Conversely, the landlocked states of America look like a giant red sea, save for a few isolated blue archipelagos.
Though it is an exaggeration to speak of political no-go areas for the Republicans and Democrats, large swathes of the United States resemble one-party fiefdoms. Texas hasn't elected a Democratic Senator since Lloyd Bentsen in 1988. That was also the year California last voted in a Republican Senator. It should come as no surprise that the new Congress convening in January will be the most ideologically polarised in decades.
Donald Trump is not the cause of this disunity. His victory in 2016 was the culmination of a politics that has continually become more wilfully and aggressively partisan. Both Democrats and Republicans have accelerated this trend. His presidency, however, has widened and deepened the breach. His political business model, after all, has long been based aggravating points of cultural, economic and racial contention, whether on birtherism or immigration. At his rallies, he often looks and sounds more like the leader of a cult than the leader of a nation.
As he told rally-goers in West Virginia ahead of the mid-terms, in one of those inadvertently insightful sound-bites he delivers from time to time: "It's so easy to be presidential, but instead of having ten thousand people outside trying to get into this packed arena, we'd have about 200 people."
The problem for Trump is not the ongoing adulation of rally-goers. Even if he shot someone on Fifth Avenue, as he once famously boasted, some would probably not cast off their Make America Great Again caps. It is the wider audience outside. Though his blue-collar base remains solid, and his strength in rural states helped the Republicans retain control of the Senate, the mid-terms became a revolt of white-collar suburban voters. This was especially true of college-educated women, whose unexpectedly high support for him in 2016, even in the aftermath of the Access Hollywood comments, helped him beat Hillary Clinton. For all the polarity, moderates and registered independents can still sway presidential elections.
The mid-terms suggested that the America turned off by Donald Trump is more heavily populated than the America happy with his performance as president. Even in the Senate, where Trump interpreted the results as validation of his leadership, preliminary vote tallies suggest some 45 million Americans cast their votes for Democratic Senate candidate, as opposed to 39.3 million for Republican candidates.

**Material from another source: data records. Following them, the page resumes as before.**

UMn₂Ge₂
Bandgap: 0 eV

Mn₃SnC
Bandgap: 0 eV

Mg0.375Mn0.625GeN2
Bandgap: 2.7 eV

ErMn₆Sn₆
Bandgap: 0 eV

Tl3TaS4 is a semiconductor whose band gap is 2.6 eV.

SrTa2O6 (orthorhombic) is characterized by a band gap of 4.4 eV.

TaIrSn has a band gap of 2.4 eV.

For Ta3Al, the band gap is zero.

The band gap in CaTa4O11 amounts to 4.4 eV.

Consider CuTaO3, which has a band gap of 2.23 eV.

With a band gap of 4.61 eV, GaTaO4 is a wide-gap material.

The band gap of MnTa3S6 is 0 eV, as it is metallic.

LiNb0.11Ta0.89O3 is a wide-gap material with a band gap of 4.01 eV.

The valence and conduction bands of TaON (P21/c) are separated by about 2.4 eV.

Ta5Si3 is a metal, with no band gap.

What is the band gap of RbLaTa2O7? It is about 3.88 eV.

Laboratory data

NiZr2 (tetragonal, 293 K) | measured | elastic constant C11 155 GPa
Rb (298 K) | measured | elastic constant C11 2.9 GPa
KCl (300 K) | measured | elastic constant C11 41 GPa
Bi12GeO20 (cubic) | measured | elastic constant C11 120 GPa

The accepted value for the band gap of TeI (α) is 1.32 eV. Take the band gap of Cr2Ge2Te6 to be around 0.6 eV. Mo0.5Tc0.5 has a band gap of 0 eV. It is a metal. Tc3Mo is a metallic conductor, and has no band gap. What is the band gap of Be22Tc? It has none, as it is a metal. What is the band gap of Tc? It has none, as it is a metal. Tc3W2 is a metallic conductor, and has no band gap. ThTc2 is a metal (E_g = 0 eV). Tb4Ti(SeO)4's band gap is 0.33 eV. The conduction band of KTbSe4 lies around 1.65 eV above its valence band.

Krypton's band gap is approximately 11.61 eV.

Another example is KAgTeS3, with a band gap of approximately 2.4 eV.

The band gap of KCeSe4 (1.59 eV) is narrower than that of K2Mg0.5Zn2.5Se4 (3.06 eV).

It takes 1.23 eV to lift an electron across the band gap of KBiS2 (alloy).

K0.5Bi0.5TiO3 exhibits a band gap of 3.01 eV.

Reported measurements

formula, source, Young's modulus [GPa]
"Gd2O3 (Ia-3, cubic, Mn2O3 type)", measured, 124
"Ti (P63/mmc, α, 293 K)", measured, 106.67
"Si (computed from single-crystal stiffnesses, along [100])", measured, 130.2
"C (Fd-3m, diamond, natural diamond, 296 K)", measured, 1080
Ir, measured, 521.71
"Al2O3 (film, film density 3136 kg/m3)", measured, 170.1
"In2O3 (film, crystallised by plasma bombardment at -800 V bias, on glass, 30 nm indentation depth, 298 K)", measured, 160.03
"Si3N4 (whisker, along fibre axis)", measured, 377.56
Al2O3 (approximate), measured, 380
"CaCO3 (calcite, parallel to cleavage plane, direction cosines 0, 0.897, 0.442, from elastic compliances)", measured, 140
CaB6 (293 K), measured, 451.11
"Cu (polycrystal, random orientation)", measured, 118.66
Ni, measured, 193.3
"Ir (Fm-3m, fcc)", measured, 524
"Pr (P63/mmc, α-La type, 298 K)", measured, 37.3
"Co0.995Ni0.005 (film, electrodeposited, 298 K)", measured, 196.13
"SiO2 (coesite, isotropic aggregate average from single-crystal elastic constants, 298 K)", measured, 157.06
Au (fcc), measured, 82.7
"BaTiO3 (1/s11E, constant field, perpendicular to poling axis, along a)", measured, 124
"MgAl2O4 (Fd-3m, ceramic, spinel, sintered, 773 K)", measured, 214
"Fe (α, bcc, along [111])", measured, 290
"Ag (polycrystal, drawn rod)", measured, 78.94
"BN (ceramic, hexagonal, hot-pressed, anisotropic, perpendicular direction, 296 K)", measured, 33.9
"Al2O3 (ceramic, 99.9% Al2O3, density 3.92 g/cm3)", measured, 386
"U0.8Pu0.2O2 (Fm-3m, CaF2 type)", measured, 180
Ti (hcp), measured, 120
Mo (wire), measured, 331
"W2N (film, fcc, N-deficient film, residual compressive stress 1.78 GPa)", measured, 388
"SiC (sample density 3.120 g/cm3, 298 K)", measured, 410.4
Sc (298 K), measured, 75.2
"Cu (polycrystal, commercial copper pipe, annealed or hard-drawn)", measured, 117
"Si3N4 (α, whisker, along its axis)", measured, 380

Table 2. Gap of some solids
Material	E_g (eV)
CuSe2Cl	1.45
copper manganese tin selenide (Cu2MnSnSe4)	0.88
YbCu2Ge2	0
ScCuCa0.01O2	3.91
BiCuSeO	0.8
KCu4S3	0
copper cobaltite (CuCo2O4)	1.38
Rb3Cu8S6	0
Cu3AsS4	1.24
Ag1.5Cu1.5PS4	2.37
AgGaGe₂Se₆ possesses a band gap of around 2.15 eV. CsGaSe₃ possesses a band gap of 2.17 eV. The band gap in Sr₂GaO₃CuS amounts to 2.43 eV. For Zn₃GaInS₆, the band gap is 3.26 eV. With a band gap of approximately 2.21 eV, CuAl0.5Ga0.5Se2 is a semiconductor. PtGa₂ has a band gap of 0 eV. It is a metal. For Li0.95Zn0.05Ge1.95Ga0.05N3, the band gap is about 3.81 eV. It takes around 2.36 eV to lift an electron across the band gap of Cu0.65Ga0.615Ge0.375S2. The accepted value for the band gap of AgAl0.2Ga0.8O2 is approximately 2.31 eV. It takes 3.47 eV to lift an electron across the band gap of manganese thiogallate.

Measured properties

compound	refractive index (measured)
Ba(UO2)2(PO4)2(H2O)10 (at 589 nm, uranocircite II, along c)	1.6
Task: give the experimental result for Zr (α).
Answer: unit cell a = 3.232 Å, c = 5.148 Å

Task: give the experimental result for HoB6 (Pm-3m, CaB6 type).
Answer: unit cell a = 4.097 Å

{"formula": "Tl(NiSe)2 (I4/mmm, in the basal plane, 300 K)", "source": "experimental", "plasma energy [eV]": 4.51}
{"formula": "TaTe2 (C2/m, in the basal plane, 300 K)", "source": "experimental", "plasma energy [eV]": 2.83}
{"formula": "EuB6 (Pm-3m, 20 K)", "source": "experimental", "plasma energy [eV]": 0.409}
{"formula": "In (I4/mmm)", "source": "experimental", "plasma energy [eV]": 10.9}
{"formula": "PdTe2 (P-3m1, in the basal plane, 10 K)", "source": "experimental", "plasma energy [eV]": 4.5}
{"formula": "ZrSiS (P4/nmm, in the basal plane, 300 K)", "source": "experimental", "plasma energy [eV]": 2.98}
{"formula": "Li (Im-3m, by fitting optical data)", "source": "experimental", "plasma energy [eV]": 6.4}
{"formula": "GdCuAl3 (I4mm, in the basal plane, 295 K)", "source": "experimental", "plasma energy [eV]": 3.38}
CuInSe2 (film, at 10000 nm, polycrystalline film, 300 K) by measurement -> refractive index 2.8
ZrSiO4 (at 589 nm, zircon, natural gem, golden, Indo-China, least principal value) by measurement -> refractive index 1.926
Ca5(PO4)3Cl (P63/m, at 589 nm, chlorapatite, hexagonal, along c) by measurement -> refractive index 1.665
Al2Si2O5(OH)4 (powder, kaolin, mean index) by measurement -> refractive index 1.56
ZnO (at 486.1 nm, zincite, along c) by measurement -> refractive index 2.081
SnO2 (P42/mnm, cassiterite, red light, along c) by measurement -> refractive index 2.0799
IrCl3(NH3)4(H2O) (at 589 nm, along c) by measurement -> refractive index 1.6666
PbO (P4/nmm, litharge, average index, visible) by measurement -> refractive index 2.61
HgS (at 589 nm, cation coordination 4, mean if anisotropic) by measurement -> refractive index 3.37
Ca2(UO2)(CO3)3(H2O)10 (at 589 nm, uranothallite, least principal value) by measurement -> refractive index 1.5
Cu2Pb5(SO4)3(CO3)(OH)6 (at 589 nm, caledonite, greatest principal value) by measurement -> refractive index 1.909
NaBr(H2O)2 (at 589 nm, monoclinic, least principal value) by measurement -> refractive index 1.5128
AlN (P63mc, at 555 nm, wurtzite, 300 K) by measurement -> refractive index 2.1
InSb (at the band-gap energy) by measurement -> refractive index 4
PbTe (at 124 nm) by measurement -> refractive index 0.66
BaMg(CO3)2 (R32, at 589 nm, norsethite, in the basal plane) by measurement -> refractive index 1.694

Laboratory data

- BHO2 (P21/c, 295 K): unit cell (measured) c = 7.127 Å
- ThMnSe3 (Cmcm): unit cell (measured) a = 4.03 Å, b = 12.795 Å, c = 9.288 Å, 23.95 Å³ per atom
- CeNiSb3 (Pbcm, beta, orthorhombic CePdSb3-type, 298 K): unit cell (measured) a = 12.917 Å, b = 6.121 Å, c = 12.093 Å
- Lu2Se3 (Fddd): unit cell (measured) a = 7.981 Å
- CN5S5O3F (P-1): unit cell (measured) 15.56 Å³ per atom
- Bi4O7 (P-1, powder, 295 K): unit cell (measured) a = 6.725 Å, b = 6.995 Å, c = 7.796 Å
- Tl2O3 (Ia-3): unit cell (measured) a = 10.536 Å, 14.62 Å³ per atom
- Ca2Al8PbO15 (Pnma, 296 K): unit cell (measured) a = 5.37 Å, b = 27.99 Å, c = 8.881 Å, 12.84 Å³ per atom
| Material | E_g (eV) |
|---|---|
| CsInSn₂S₆ | 2.47 |
| BaIn₂Se₄ | 2.62 |
| Ce₃In | 0 |
| indium hydroxide (In(OH)₃) | 5.15 |
| copper indium diselenide (CuInSe₂) | 1.02 |
| mercury thioindate | 2.0 |
| Cu0.88Ag0.1InTe2 | 0.96 |
| In1.2Ga0.8HgSe4 | 1.79 |
| InAs0.66P0.34 | 0.7 |
| LiBa₂InS₄ | 3.05 |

formula & method & optical gap [eV] \\
\hline
CdS (film, hexagonal, direct, annealed 1 h in air at 250 C, transmittance) & experiment & 2.5 \\
Bi2S2.90Cl0.10 (polycrystal, orthorhombic, Cl-doped, 1.0 mL HCl in synthesis, Kubelka-Munk optical absorption) & experiment & 1.3 \\
CdSe (film, direct, sintered nanocrystal film, CdCl2 treated, Tauc plot) & experiment & 1.7 \\
CdSb (orthorhombic, p-type, optical absorption, 297 K) & experiment & 0.5 \\
ZnO (film, polycrystalline sputtered film, c-axis oriented, optical absorption edge) & experiment & 3.2 \\
InGaZnO4 (film, sputtered, nominal target composition, UV/Vis Tauc plot) & experiment & 3.2 \\
NiO (film, passive film, extrapolated mobility gap) & experiment & 3.4 \\
Nb2O5 & experiment & 3.6 \\
TiO2 (film, doped with 1% Ru, spray pyrolysis, optical absorption) & experiment & 3.8 \\
ZnS (approximate, 298 K) & experiment & 3.6 \\
BiI3 (absorption edge, 200 um thick, optical transmission, 298 K) & experiment & 1.8 \\
CuCrO2 (film, delafossite, undoped) & experiment & 3.2 \\
FeVO4 & experiment & 2.1 \\
MoO3 (film, thermally evaporated, annealed) & experiment & 3.3 \\
Si (approximate transmission edge) & experiment & 1.0 \\
K2La2Sb2S9 & experiment & 2.2 \\
As37.6Se62.4 (amorphous, photon energy where absorption coefficient is about 8 cm-1, optical transmission, 298 K) & experiment & 1.5 \\
CdS (film, direct, chemical bath deposited, as deposited, average over bath pH 8.3-10.5, Tauc plot) & experiment & 2.4 \\
Ba0.82Ca0.18Zr0.08Ti0.92O3 (ceramic, direct, (αhν)^2 plot, UV-visible Tauc plot) & experiment & 3.1 \\
ZnO (film, wurtzite, pulsed laser deposited on sapphire, optical transmittance) & experiment & 3.4 \\
SiC (R3m, 33R, exciton energy gap, exciton binding energy not added, 4.2 K) & experiment & 3.0 \\
ZnO (P63mc, film, wurtzite, absorption edge, exciton binding energy not added, optical transmittance, 298 K) & experiment & 3.3 \\
ZnS (powder, onset of near-band-edge absorption, undoped and lightly Mn/Cu-doped powders, photoacoustic spectroscopy) & experiment & 3.6 \\
NiO (indirect) & experiment & 3.6 \\
CdS (powder, cubic, diffuse reflectance) & experiment & 2.4 \\
NaCu5S3 (hydrothermally synthesised, diffuse reflectance) & experiment & 0.5 \\
CdS (F-43m, zincblende, direct, 300 K) & experiment & 2.3 \\
BaTiO3 (tetragonal, E perpendicular to c, photon energy at absorption coefficient 5000 cm-1, optical absorption, in the basal plane, 298 K) & experiment & 3.3 \\
SrNbO2N (perovskite) & experiment & 1.8 \\
Si0.93H0.07 (amorphous, film, a-Si:H, 7 at.% H, deposited at 300 C, Tauc plot) & experiment & 1.7 \\
ZrO2 (film, as-deposited by sputtering, mixed orthorhombic and monoclinic, direct-gap extrapolation, optical transmittance) & experiment & 5.8 \\
ZnO (P63mc, powder, wurtzite, sol-gel powder, UV-Vis Tauc plot, 298 K) & experiment & 3.2 \\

Reported measurements

According to lab measurements, CrNi1.8 (Fm-3m) has a unit cell of a = 3.571 Å.

According to lab measurements, Na3SbSe2S2 (I-43m, cubic, random Se/S mixing) has a unit cell of a = 7.346 Å.

In the laboratory, LaSr2Mn2O7 (I4/mmm, 295 K) shows a unit cell of a = 3.875 Å, c = 19.971 Å.

In the laboratory, Li2CuSn (F-43m) shows a unit cell of a = 6.282 Å, 15.49 Å³ per atom.

In the laboratory, CoC4O8N7H18 (P21/m, 293 K) shows a unit cell of 9.27 Å³ per atom.

In the laboratory, SnRh (P213) shows a unit cell of a = 5.134 Å, 16.92 Å³ per atom.

According to lab measurements, DyNiGe2 (Immm, 293 K) has a unit cell of a = 4.178 Å, b = 8.864 Å, c = 15.745 Å, 18.22 Å³ per atom.

In the laboratory, NdFe4Cu3O12 (Im-3, 100 K) shows a unit cell of a = 7.383 Å, 10.06 Å³ per atom.

In the laboratory, MoPb2O5 (C2/m, 293 K) shows a unit cell of 17.19 Å³ per atom.

In the laboratory, Ca3MnCoO6 (R-3c) shows a unit cell of a = 9.131 Å, c = 10.582 Å, 11.58 Å³ per atom.

According to lab measurements, C14H14Cl2HgN2O (P-1, 293 K) has a unit cell of a = 7.972 Å, b = 9.355 Å, c = 10.602 Å.

In the laboratory, MnC2(SN)2 (C2/m, powder, 1.5 K) shows a unit cell of a = 10.837 Å, b = 3.882 Å, c = 6.218 Å.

Table 6. Bandgap of some solids
Material	$E_g$ (eV)
Ag₂GeO₃	1.8
Sb₅O₇I	3.3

Laboratory data

[measured] ScNiGe (Pnma, powder): unit cell = c = 7.083 Å
[measured] CONBr (P212121, 90 K): unit cell = a = 5.921 Å, b = 7.788 Å, c = 12.68 Å, 18.27 Å³ per atom
[measured] AlN (P63mc, film): unit cell = a = 3.112 Å, c = 4.978 Å
[measured] Pd2.048Au1.300Sn0.652 (Pm-3m): unit cell = a = 4.005 Å
[measured] TaMnP (Pnma, 293 K): unit cell = a = 6.132 Å, b = 3.557 Å, c = 7.167 Å
[measured] Cu2O (Pn-3m, cubic cuprite, 300 K): unit cell = a = 4.273 Å
[measured] Rb2TaCuSe4 (Fddd): unit cell = a = 5.782 Å
[measured] ErVO4 (I41/a): unit cell = c = 11.143 Å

formula	unit cell (lab-measured)
Li2MnTiO4 (Fm-3m, disordered NaCl type)	a = 4.22 Å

EuC4O4 has a bandgap of 2.64 eV. EuRhIn is a metallic conductor, and has no bandgap. The bandgap of K2EuSiSe5 is around 2.0 eV. LiEuPSe4 has a bandgap of 2.0 eV.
Laboratory data

formula	refractive index (measured)
Gd2SiO5 (at 440 nm, Ce-doped)	1.9
TeO2 (at 671 nm, tellurite, greatest principal value)	2.4
ZnS (P63mc, at 625 nm, wurtzite, along c)	2.4
Ag (at 550 nm, bulk metal)	0.055
Zn2AsO4(OH) (at 589 nm, paradamite, middle principal value)	1.8
Al6B2O12 (at 589 nm, orthorhombic, greatest principal value)	1.6
Na2Al2Si3O10(H2O)2 (at 589 nm, natrolite, mean refractive index)	1.5
GdF3 (film, at 248 nm)	1.6
KTa0.65Nb0.35O3 (tetragonal perovskite, along c)	2.3
MnAlCl5 (at 589 nm, least principal value)	1.7
Na2GeO3 (Cmc21, at 589 nm, orthorhombic)	1.6
NdAl3(BO3)4 (R32, huntite, along c)	1.7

Laboratory data

- Ni (for Ni, 1223 to 1523 K): diffusion prefactor D0 (measured) 2.4 cm²/s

Measured properties

CdTe (F-43m, cubic ZnS structure) by measurement -> elastic constant C12 37 GPa
TlBr (700 K) by measurement -> elastic constant C12 9.6 GPa
Ir (294 K) by measurement -> elastic constant C12 260 GPa
U (alpha, 293 K) by measurement -> elastic constant C12 46 GPa
Li (195 K) by measurement -> elastic constant C12 11 GPa
Ni (293 K) by measurement -> elastic constant C12 154 GPa
Au (298 K) by measurement -> elastic constant C12 161 GPa
SiO2 (β, hexagonal, adiabatic, high-temperature phase) by measurement -> elastic constant C12 16 GPa
Al by measurement -> elastic constant C12 61 GPa
BaTiO3 by measurement -> elastic constant C12 108 GPa
Ba2NaNb5O15 (orthorhombic 2mm) by measurement -> elastic constant C12 104 GPa
SrO (300 K) by measurement -> elastic constant C12 44 GPa
NH4Cl (solid, 300 K) by measurement -> elastic constant C12 8.8 GPa
KBr (adiabatic, 298 K) by measurement -> elastic constant C12 5.6 GPa
CsI (293 K) by measurement -> elastic constant C12 6.6 GPa
Fe (Im-3m, α, isothermal, 293 K) by measurement -> elastic constant C12 147 GPa
PbS (300 K) by measurement -> elastic constant C12 30 GPa
W by measurement -> elastic constant C12 198 GPa
SiO2 (β-SiO2 (hexagonal), 873 K) by measurement -> elastic constant C12 16 GPa
Pb (293 K) by measurement -> elastic constant C12 39 GPa
NaF (300 K) by measurement -> elastic constant C12 24 GPa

Presidents commonly rebound after mid-term setbacks, as Barack Obama did in 2012 and Bill Clinton did in 1996. Trump's three predecessors were all two-term presidents. The Electoral College means he could lose the popular vote by a heavy margin, as he did in 2016, and still win the White House. Also it would be an act of analytical folly to write him off, a repeat of the colossal mistake so many pundits made in 2016.
However, as the respected political statistician Nate Silver noted earlier this week: "His base alone will not be enough to win a second term."
In 2016, Donald Trump benefited from the politics of division. But this avowed nationalist has struggled to be a truly national leader. The polarisation which fuelled his rise also has the potential to bring about his fall.